Do Diaspora Engagement Policies Endure? An Update of the Emigrant Policies Index (EMIX) to 2017

Do Diaspora Engagement Policies Endure? An Update of the Emigrant Policies Index (EMIX) to 2017

How states of origin regulate the rights, obligations, and services they extend to their emigrants has remained mostly in the shadows of migration policy research. We have tackled this gap in the literature by advancing the Emigrant Policies Index (EMIX), which was designed for comparing the degree of adoption of emigrant policies – also called ‘diaspora-engagement policies’ – across countries in a whole region and, with the update provided in this paper, for the first time in a longitudinal direction.
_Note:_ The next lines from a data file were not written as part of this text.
We ran GGA-PBE on intermetallic MnCoPtNi (Pmmm, No. 47) (biaxial ε_∥ = +3%, (001) plane) and found that its magnetic moment per atom is 1.34 μB/atom.
When Fe2NbGe2 (Pbcm) is calculated with GGA-PBE, the magnetic moment per atom is 0.58 μB/atom.
We ran RPBE on intermetallic MnCo4Ni3 (P-4m2, No. 115) and found that its magnetic moment per atom is 1.39 μB/atom.
We ran GGA-PBE on Ba3IrMn2O9 (R3m) (-4.5% biaxial strain in the (0001) plane) and found that its magnetic moment per atom is 0.07 μB/atom.
We ran HSE on lanthanum chromium oxide (LaCrO3) (Pnma, No. 62) (FM state) and found that its magnetic moment per atom is 0.60 μB/atom.
We ran DFT-LDA on intermetallic Co2Ag2AlBi (P3m1, No. 156) (remark: doubtful) and found that its magnetic moment per atom is 0.36 μB/atom.
We ran r²SCAN on chromium zinc thallium selenide (CrZn3Tl2Se4) (P-4m2, No. 115) and found that its magnetic moment per atom is 0.44 μB/atom.
We ran GGA-PBEsol on TaRuCoPt (P4mm) (remark: doubtful) and found that its magnetic moment per atom is 0.00 μB/atom.
When hafnium zirconium molybdenum oxide (HfZrMo2O8) (C222, No. 21) is calculated with BLYP, the magnetic moment per atom is 0.29 μB/atom.
When rutile MoO2 is calculated with GGA-PBE, the magnetic moment per atom is 0.67 μB/atom.
When lithium manganese nitride (Li2MnN2) (P-3m1, No. 164) (ε = +1.5% along [1-100], all other strain components zero) is calculated with r²SCAN, the magnetic moment per atom is 0.60 μB/atom.
When intermetallic RuCo5Ni (Cm, No. 8) is calculated with GGA-PBE, the magnetic moment per atom is 1.24 μB/atom.
We ran r²SCAN on cesium copper cobalt fluoride (CsCuCoF6) (Imma, No. 74) and found that its magnetic moment per atom is 0.56 μB/atom.
When intermetallic Pd3Fe (C2/m, No. 12) (in the Ni3Fe lattice) is calculated with GGA-PBE, the magnetic moment per atom is 0.89 μB/atom. As measured, unstrained Pd3Fe (Cu3Au type, Pm-3m) has a saturation moment per atom of 1.06 μB (300 K).
When manganese nickel phosphide (MnNiP2) (P-3m1, No. 164) is calculated with GGA-PBE, the magnetic moment per atom is 0.45 μB/atom.
When sodium silver chromium oxide (NaAgCrO3) (Fddd, No. 70) is calculated with r²SCAN, the magnetic moment per atom is 0.00 μB/atom.
When manganese nickel antimonide (Mn2Ni3Sb) (P-3m1, No. 164) is calculated with GGA-PBE, the magnetic moment per atom is 1.41 μB/atom.
We ran optB88-vdW on manganese cobalt iridium germanide (Mn3Co2IrGe6) (Cmmm, No. 65) and found that its magnetic moment per atom is 0.43 μB/atom.
We ran PBE+D3(BJ) on gallium vanadium telluride (GaVTe4) (P-6m2, No. 187) (in the AlVTe4 lattice) and found that its magnetic moment per atom is 0.14 μB/atom.
We ran GGA-PBE on copper chromium titanium telluride (CuCrTiTe4) (Ima2, No. 46) and found that its magnetic moment per atom is 0.42 μB/atom.
When LiFeAs (P4/nmm) is calculated with GGA-PBEsol, the magnetic moment per atom is 0.00 μB/atom.
When intermetallic FeCo2Pt2 (I4/mmm, No. 139) is calculated with TPSS, the magnetic moment per atom is 1.42 μB/atom.
When intermetallic ErGa2 (P6/mmm, No. 191) (biaxial ε_∥ = +0.5%, (10-10) plane) is calculated with SCAN, the magnetic moment per atom is 0.97 μB/atom.
We ran r²SCAN on a nanosheet of V2Se3Te (+2.4% equibiaxial in-plane strain) and found that its magnetic moment per atom is 0.33 μB/atom.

{"compound": "orthorhombic ordered MnSe0.75Te0.25", "space_group": "No. 25", "system": "-1.2% uniaxial strain along [100]", "method": "GGA-PBE", "maximum distance from Mn to its first-shell neighbors [angstrom]": 3.250, "mean ε_trans [%]": 0.363}
{"compound": "monoclinic ordered HfVSi1.5Ge0.5", "space_group": "No. 6", "system": "+2.4% biaxial strain in the (001) plane, other dimensions held", "method": "SevenNet-0 (machine-learned potential)", "E_strained − E_unstrained [meV per atom]": 16.16, "average of the two in-plane principal stresses (tension taken as positive) [GPa]": 6.383}
{"compound": "Mo2SeS3", "system": "sheet, +1.6% uniaxial strain along a shortest lattice vector", "method": "GFN1-xTB (tight binding)", "calculated Eg [eV]": 1.2}
{"compound": "tetragonal LiMnAs", "space_group": "No. 129", "system": "-1% uniaxial strain along [110]", "method": "PET-OMat-S (machine-learned potential)", "mean atomic volume [Å³ per atom]": 15}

Simulation summary

[r2SCAN+U] LiBaAlV2Si3O12 in P21, monoclinic: bulk modulus = 102 GPa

In the lab, MnO (Fm-3m) shows an ordered moment of 4.55 μB (rhombohedrally distorted rocksalt, antiferromagnetic, for Mn, 7.7 K, neutron powder diffraction). Within PBEsol, rock-salt MnO (No. 225) is found to have a spin moment of Mn of 3.96 μB.
Within r2SCAN+D4, alpha-MnMoO₄ (No. 12) is found to have a spin moment of Mn of 4.05 μB.
Experiment gives LuMnO3 (P63cm) an ordered moment of 3.7 μB (hexagonal YMnO3 type, for Mn, neutron diffraction). Within LAK, h-LuMnO₃ (No. 185) is found to have a spin moment of Mn of 3.25 μB.
Experiment gives MnS (Fm-3m) an ordered moment of 5 μB (α, for Mn, 4.2 K). Within optB88-vdW, α-MnS (No. 225) is found to have a spin moment of Mn of 4.08 μB.
As measured, MnCr2S4 (Fd-3m) has an ordered moment of 4.7 μB (powder, for Mn, 4.2 K, neutron diffraction) and an ordered moment of 3 μB (for Cr, at 4.2 K, by neutron diffraction). joegoldsteinite (MnCr₂S₄) was studied in SCAN, where its spin moment of Mn equals 4.09 μB and its spin moment of Cr equals 2.61 μB.
In the lab, MnAl2O4 (Fd-3m) shows an ordered moment of 3.3 μB (spinel, for Mn, neutron diffraction). MnAl₂O₄ spinel (No. 227) was studied in optB88-vdW, where its spin moment of Mn equals 3.86 μB.
In the lab, Mn3B4 (Immm) shows an ordered moment of 0.44 μB (powder, for Mn, Mn at 4(g) site, neutron diffraction). Within revTPSS, Mn₃B₄ (No. 71) is found to have a spin moment of Mn of 1.69 μB.
In experiments on Mn2SiO4 (Pnma), the ordered moment is 5 μB (orthorhombic, for Mn, 4.2 K). Mn2SiO4 (Pnma) was studied in rev-vdW-DF2, where its spin moment of Mn equals 4.11 μB.
Within HSEsol, mullite-type BiMn₂O₅ is found to have a spin moment of Mn of 3.23 μB.
Within r2SCANh, spessartine (Mn₃Al₂Si₃O₁₂) is found to have a spin moment of Mn of 4.35 μB.
Measurements on BaMn2Sb2 (I4/mmm) find an ordered moment of 3.83 μB (for Mn, at 6 K, by neutron diffraction, on a single crystal). Within vdW-DF3-opt2, BaMn₂Sb₂ (No. 139) is found to have a spin moment of Mn of 3.58 μB.
Experimentally, KMnF3 (Pm-3m) has an ordered moment of 5.1 μB (perovskite, for Mn, neutron diffraction). cubic KMnF₃ was studied in LAK, where its spin moment of Mn equals 4.21 μB.
In experiments on MnGeO3 (Pbca), the ordered moment is 4.04 μB (orthopyroxene (enstatite type), for Mn, 4.2 K, second Mn sublattice, neutron diffraction). MnGeO₃ (No. 61) was studied in revPBE, where its spin moment of Mn equals 4.11 μB.
Experiment gives MnPtSn (F-43m) an ordered moment of 3.52 μB (cubic half-Heusler, for Mn, 2 K, powder neutron diffraction). Within BLYP, C1b MnPtSn is found to have a spin moment of Mn of 3.80 μB.
Measurements on Pd2MnSn (Fm-3m) find an ordered moment of 4.23 μB (for Mn, magnetic and neutron diffraction study). Pd2MnSn (Fm-3m) was studied in optB86b-vdW, where its spin moment of Mn equals 3.90 μB.
2-MnP₄ was studied in r2SCAN0, where its spin moment of Mn equals 0.00 μB.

DFT results

compound, case, theory, remark, result
interstitial hydrogen in amorphous indium gallium zinc oxide (In:Ga:Zn = 2:2:1), mean of the values at the individual sites, HSE06 hybrid DFT, a learned potential made the glass; not checked against measurements; the RPA puts such levels lower in energy, "transition level below conduction band (+1/-1, counting only the hydride at -1) -0.94 eV"
melt-quenched amorphous InGaZnO4 (quench rate 270 K/ps), "O atom (bonded to 2 Ga and 1 Zn; 2.86 Å from the defect) at an O vacancy holding one H (charge +1; as H on metal; the missing O was bonded to 2 In and 2 Zn; nearest metals Zn at 1.8 Å, Zn at 1.8 Å, In at 2.6 Å, In at 2.7 Å and Ga at 2.8 Å)", HSE06 on r²SCAN geometries, such values missed their lab check; a learned potential made the glass, quadrupole coupling C_Q of ¹⁷O 4.80 MHz
O adatom on Mo(110) precovered with 6.8 O atoms per nm², supercell area of 1.75 nm², optB88-vdW//rev-vdW-DF2, the same calculation in rev-vdW-DF2 missed its lab check on clean surfaces, formation energy (against H2O(g) and H2(g)) -1.51 eV
Ba-doped polar orthorhombic Hf0.5Zr0.5O2 (Pca2₁) with Ba on 9.38% of cation sites and charge-compensating vacancies on 4.69% of O sites, "zero stress, single Zr15Hf14Ba3O61 SQS, single domain, axis 1 ∥ long axis, axis 3 ∥ P (fluorite reference)", r²SCAN+rVV10, not checked against measurements; a more distorted form of the stress-free polar phase is lower, "piezoelectric constant d33 -5.5 pm/V; piezoelectric constant d31 5.4 pm/V; piezoelectric constant d32 -9.9 pm/V; piezoelectric constant d15 -2.1 pm/V; piezoelectric constant d24 3.7 pm/V; piezoelectric constant d33,f of a clamped film (along c) -6.45 pm/V"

First-principles data

| Compound | Symmetry | Case | Theory | Remark | Result | experiment |
|---|---|---|---|---|---|---|
| Lu₂Se₃ | No. 164 | - | DFT-PBEsol | - | calculated smallest direct gap 2.398 eV | - |
| AuRb | No. 225 | on the lattice of CsAu | DFT-HSE06 | - | calculated smallest direct gap 2.875 eV | - |
| Mg4GeSe3S2 | Cm | - | LAK | - | calculated smallest direct gap 1.480 eV | - |
| Cd₄Mg₂S₃Se₃ | No. 156 | - | DFT-r2SCAN | - | calculated smallest direct gap 1.582 eV | - |
| PtHfSr₂O₆ | No. 12 | +3% biaxial strain in the (001) plane, other dimensions held | r2SCAN+D3(BJ)-ATM | - | calculated smallest direct gap 2.011 eV | - |
| cotunnite-type CaH₂ | - | - | DFT-HSE06 | - | calculated smallest direct gap 4.924 eV | - |
| S | No. 154 | - | rVV10 | doubtful: it relaxed to a cell whose proportions differ from the given one's by over 8% | calculated smallest direct gap 1.882 eV | - |
| Mg₅S₄Te | No. 119 | +1% biaxial strain in the (001) plane | HISS | - | calculated smallest direct gap 3.292 eV | - |
| AuBa₂O₂Br | No. 166 | - | DFT-HSE06 | - | calculated smallest direct gap 3.553 eV | - |
| Ga4AsSb3 | P-4m2 | - | SCAN0 | - | calculated smallest direct gap 1.218 eV | GaAs0.25Sb0.75 (alloy, F-43m): band gap 0.68 eV (polycrystal, 300 K, optical) |
| SnMgAgNaS₄ | No. 82 | - | DD-r2SCANH+SOC | - | calculated smallest direct gap 2.995 eV | - |
| SnCd₃S₂Te₂ | No. 156 | at 6 GPa | r2SCAN0 | - | calculated smallest direct gap 1.942 eV | - |
| SnSi₇ | No. 25 | on the lattice of GeSi7 | DFT-HSE06 | - | calculated smallest direct gap 0.821 eV | - |
| InScN₂ | No. 141 | -0.75% biaxial strain in the (001) plane | MN15 | - | calculated smallest direct gap 4.360 eV | - |
| Mg₅BaP₄ | No. 164 | +2.25% uniaxial strain along [1-100] | DFT-PBEsol | - | calculated smallest direct gap 1.419 eV | - |
| CaZnSSe | P-4m2 | - | WC | - | calculated smallest direct gap 1.586 eV | - |
| CN₆O | No. 62 | at 8 GPa | B3LYP | - | calculated smallest direct gap 4.842 eV | - |
| TiSr₂GeO₆ | No. 12 | on the lattice of Sr2TiSnO6 | SOGGA | - | calculated smallest direct gap 2.440 eV | - |
| B3 BeTe | - | - | WC | doubtful: the pseudopotential, basis or grid may have caused an error | calculated smallest direct gap 3.530 eV | smallest direct gap 4.2 eV |
| K₂TeBr₃Cl₃ | No. 8 | - | DFT-HSE06 | - | calculated smallest direct gap 3.351 eV; hole mass (harmonic mean over directions) 2.168 m_e | - |
| Zn₂HgMgTe₄ | No. 160 | - | r2SCAN0+SOC | - | calculated smallest direct gap 1.845 eV | - |
| Zn₂HgCd₃Te₆ | No. 8 | +2% biaxial strain in the (100) plane | HISS | - | calculated smallest direct gap 1.590 eV; energy relative to the unstrained cell 4.154 meV/atom; mean in-plane stress, positive in tension 1.007 GPa | - |
| γ-InSe | R3m | - | AK13 | - | calculated smallest direct gap 1.638 eV | smallest direct gap 1.35 eV (rhombohedral) |
| Sr₃SiO₅ | No. 215 | on the lattice of Ba3SiO5 | evGW0@r2SCAN | - | calculated smallest direct gap 4.749 eV | - |
| FeB2 | Pnma | at 15 GPa | PBE0 | - | calculated smallest direct gap 2.086 eV | - |
| 2H-AlCuO₂ | - | - | TASK | - | calculated smallest direct gap 3.213 eV | - |
| Sb₂S₃ | No. 11 | - | HISS | - | calculated smallest direct gap 1.696 eV | Sb2S3 (Pnma): smallest direct gap 1.72 eV (single crystal, direct, optical absorption) |
| Y₂S₃ | No. 164 | - | DFT-HSE06 | - | calculated smallest direct gap 2.968 eV | Y2S3 (monoclinic, P21/m): band gap 2.58 eV |
| Cs2NaGaH6 | Fm-3m | - | r2SCAN+D3(BJ) | - | calculated smallest direct gap 2.127 eV | - |
| Pb₃BaS₄ | No. 65 | -1.6% uniaxial strain along [010] | GLLB-SC | - | calculated smallest direct gap 1.775 eV | - |
| SnGeSi₃ | No. 160 | - | HISS | - | calculated smallest direct gap 0.571 eV | - |
| Zn₄Hg₂S₃Se₃ | No. 156 | - | evGW0@PBEsol | - | calculated smallest direct gap 1.289 eV | - |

Simulation summary

Pm5Sm3N8 (R-3m, No. 166) was studied in r2SCAN shifted to the HSE06 gap (remark: 4f levels left out), where its calculated offset of the absorption onset above the band gap equals 0.09 eV, its absorption threshold for vertical transitions at α = 10 μm⁻¹ equals 0.82 eV, its coefficient of direct absorption for 589 nm light equals 24 per μm and its ideal solar cell efficiency for a 0.5 μm thick absorber with direct absorption only equals 19.6 %.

| formula | space group | case | method | remark | result |
|---|---|---|---|---|---|
| K2CuIrH6 | P-3m1 | (11-20) facet, t_film = 11.3 Å | LDA | - | surface energy 0.41 J/m² |
| In5GaP5Sb | Pmm2 | Vac_In (q = 0) (site 5 of 5), 24-atom cell, chemical potentials of the pure elements | r²SCAN+D3(BJ)-ATM | - | defect formation energy 4.60 eV |
| CaLaS2 | - | (110)-oriented slab, film thickness ~12 Å, {100}-oriented with respect to the parent cubic axes, Sr in place of the outermost Ca | MS0 | - | work function 1.52 eV |
| HfSe | I4_1md | - | r2SCAN | doubtful: the k-points may have missed a band edge, or a crossing of bands | theoretical gap between filled and empty levels 0.083 eV |
| Ti5TaIr2 | P-4m2 | Ni_Ir, substituted fraction x = 1/8 | MACE-MPA-0 (machine-learned potential) | - | substitution energy 1.46 eV |
| MgFeIr2 | Fm-3m | (110) surface, 6.4 Å film | PBEsol | - | net moment 0.81 μB per atom |
| ZrRh26 | Fm-3m | - | r2SCAN | - | lattice constant a 11.46 Å |
| La2Cr2C3 | C2/m | Cu_Cr, substituted fraction x = 1/8 | LDA | - | density of states within about 0.4 eV of the Fermi level 0.661 states/eV per atom |
| SrNi2Zn3 | P6/mmm | Pt_Ni, substituted fraction x = 1/12 | PBEsol | - | substitution energy -1.05 eV |
| RhCuSe4 | P2/m | Zn_Cu, substituted fraction x = 1/4 | AM05 | doubtful: it includes the strain energy of another functional's geometry | substitution energy -0.18 eV |
| LaAg2Zn10 | P-1 | - | r2SCAN | - | lattice constant a 5.245 Å; lattice constant b 6.904 Å; lattice constant c 6.938 Å |
| CsRbAuCl | R3m | (11-20) facet, t_film = 7.2 Å | PBEsol | - | electron affinity 1.86 eV |
| MgAl2Se4 | I-42m | Cl_Se, substituted fraction x = 1/20 | PBEsol | - | lattice constant a 5.474 Å; lattice constant c 11.60 Å; mean distance from the doped site to its 3 nearest neighbours 2.489 Å; change in volume per atom 0.433 % |
| HfTaAg | P4/nmm | Zr_Ta, substituted fraction x = 1/8 | PBEsol | - | density of states within about 0.4 eV of the Fermi level 0.818 states/eV per atom |
| Zr6C5O | C2/m | - | r2SCAN | - | shortest distance between two atoms 2.293 Å |
| CoCuIn2 | P6/mmm | Cd_In (next to 6 Cu), substituted fraction x = 1/18 | r2SCAN | - | lattice constant a 5.248 Å; lattice constant c 9.005 Å; mean distance from the doped site to its 6 nearest neighbours 2.629 Å; change in volume per atom -0.210 % |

Having previously introduced the EMIX in a synchronic frame, this article presents its scores for 14 countries of Latin America and the Caribbean in 2015 and 2017. This effort already shows that some emigrant policies (e.g. citizenship policies) endure more than others (e.g. social policies). These suggestive findings support the need to compile not only cross-national, but also longitudinal datasets on these policies.

Policy implications

  • Emigration is not a loss for states of origin. Documenting and comparing more than a hundred programs for emigrants across countries, the EMIX shows the amplitude of efforts by states of origin to channel and encourage emigrant participation. While other researchers have abundantly shown that emigrants keep participating in their societies of origin by sending money and making political claims from abroad, our research suggests that states of origin encourage linkages also in social and cultural domains.
  • Designing good emigrant policies will not suffice if there are no administrations to support them. To reduce window-dressing and implementation gaps in the realm of emigrant policies, states of origin must develop administrative structures both at home and abroad (e.g. by improving their consular networks).
  • Across countries, migration policies should not be analyzed only from the perspective of states of reception, but also from that of states of origin. The reason for this is that emigrant policies can be a key to the integration of emigrants in states of reception. We need to learn more about how emigrant policies and integration and immigration policies interact.
  • Most academic work on migration policies focuses on observing, measuring, and comparing immigrant inclusion and integration policies. The study and evaluation of emigrant policies still needs to catch up with the level of refinement in data collection and analysis on the immigration policy side. To close this gap, governments, international organizations, and researchers must devote more human and financial resources to the collection of longitudinal data on emigrant policies for many countries and across regions.